• Work required: According to the text on the kindergarten survey, what color is the pencil that Gerod picks up?

• Extracted text:
——

In a kindergarten classroom a mile from the U.S. Capitol, Gerod, 5, is evaluating his teacher. He sits at a low table in a squat chair, his yellow school-­uniform shirt buttoned all the way up, and picks up a thick red pencil.

“The first question says This class is a happy place for me to be,” the teacher says. For very young children, Ferguson’s survey includes slightly different questions, which teachers from other classrooms read aloud to kids in small groups. Gerod’s usual teacher was in a neighboring classroom, so that she wouldn’t influence the results.

Teachers had thought it most important to care about kids, but what mattered more was having control over the classroom and making it a challenging place.

“My answer is No,” Gerod declares, smiling. His bright-white sneakers are swinging back and forth. The other four students in his group mark Yes. “This is pretty easy,” one of Gerod’s classmates announces.

Sometimes I get into trouble at school,” the teacher says.

“I say Yes,” Gerod says.

A teacher’s aide chastises him from a neighboring table: “You don’t have to discuss it,” she says in a loud, irritated voice. “Put an answer!” But none of the kids can seem to help themselves; after each question, they continue to announce their answers loudly and clearly.

Some kids learn things a lot faster than I do.”

Yes,” Gerod says, filling in his answer.

I like the things that we are learning in this class.”

Gerod is getting restless. “It’s time for lunch! Almost?”

It is hard to believe that Gerod’s survey would pass scientific scrutiny: a few of the statements are poorly worded for his age level, and the whole thing is far too long. But Ferguson insists that, statistically speaking, kinder­gartners’ judgments of teachers are quite reliable; in thousands of surveys, kids in the same kindergarten class have tended to agree with each other about their teachers.

Finally, after half an hour of this, the teacher reaches the demographic questions at the end of the survey: “Does your family speak English at home?

——

• Records:

Crystal	Space group	Case	Method	Remark	Result	expt.
ordered NaBr₀.₅I₀.₅	Imma	-	HSE06 hybrid DFT	-	energy relative to the R3̄m ordering 5.427 meV atom⁻¹	-
CrSn₂ intermetallic	P6₂22	-	LAK	-	electronic DOS in a window of about ±0.2 eV centered on the Fermi energy 0.584 states/eV per atom; spin polarization ratio near the Fermi energy -2.05 %; largest single-site spin moment (m_max) 3.825 Bohr magnetons	-
AgAlSe₂ (silver aluminium diselenide)	P4̄m2	ε_biax = +3% in the (001) plane, all other strains zero	HSEsol	-	theoretical minimum direct band gap 1.496 eV; 50th-percentile optical transition energy 6.145 eV	unstrained AgAlSe2 (I-42d): band gap = 2.55 eV
Sc6O6SeS2	P-31m	-	r²SCAN50	-	theoretical minimum direct band gap 5.662 eV	-
LiZrIrSn intermetallic	F4̄3m	-	GGA-PBEsol	-	lowest zone-center optical phonon frequency (negative if imaginary) 155.7 1/cm; one-third of the trace of the high-frequency dielectric tensor 16.88; orientationally averaged refractive index in the long-wavelength limit 4.108; ne − no 0.000	-
Sc3Ti3FeBiSb	P-62c	-	GGA-PBEsol	-	heat of formation -0.5 eV/atom	-
Sb₃S₄	R3̄m	-	mBEEF	-	electronic DOS in a window of about ±0.2 eV centered on the Fermi energy 0.374 states/eV per atom	-
chromium platinum nickel phosphide (CrPt₄NiP)	P4/mmm	-	PET-OMat-S (machine-learned potential)	-	mean atomic volume 15 Å³/atom	-
potassium lithium phosphide (K₂LiP)	Cmcm	-	WC	-	conduction-band effective mass 0.19 m_e	-
Ir₂CoAl₂ intermetallic	I4/mmm	-	GGA-PBEsol	-	mean atomic volume 13 Å³/atom	-
vacancy-ordered double perovskite rubidium chloroplatinate	-	(001)-plane biaxial strain: +0.5%	GGA-PBEsol	-	total (electronic + ionic) dielectric constant 7	-
Sc2NbSbO8	Cmmm	-	r2SCAN meta-GGA	-	hole effective mass (harmonic mean over directions) 1.902 m_e; Hill-averaged shear modulus GH 98.08 GPa; Young's modulus (Voigt–Reuss–Hill average) 252.8 GPa; Hill-averaged Poisson ratio 0.289; polycrystalline longitudinal sound velocity 8.107 km s⁻¹	-
HfZrNi8As4	Cmmm	-1% biaxial strain in the (100) plane	GGA-PBEsol	-	mean atomic volume 13 Å³/atom	-
ordered Ga₀.₅Al₀.₅P₀.₅Sb₀.₅	P3m1	+1.12% shear, axes [0001] and [112̄0]	GGA-PBEsol	without LO-TO splitting	highest-frequency Γ mode without LO–TO splitting 416 1/cm	-
CaAl₂S₄ (calcium thioaluminate)	I422	under uniaxial strain of +1.6% in the [100] direction, other dimensions fixed	GGA-PBEsol	-	mean nearest-neighbour distance 2.371 Å; smallest first-neighbour distance of calcium 3.014 Å; maximum distance from Ca to its first-shell neighbors 3.062 Å	-
SrO (strontium monoxide)	P6₃/mmc	(112̄0)-plane biaxial strain: -2%	GGA-PBEsol	-	theoretical minimum direct band gap 3.100 eV	unstrained SrO (NaCl type, Fm-3m): smallest direct gap = 5.79 eV (single crystal, 2 K, direct gap at X point)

——

• Answer box: Red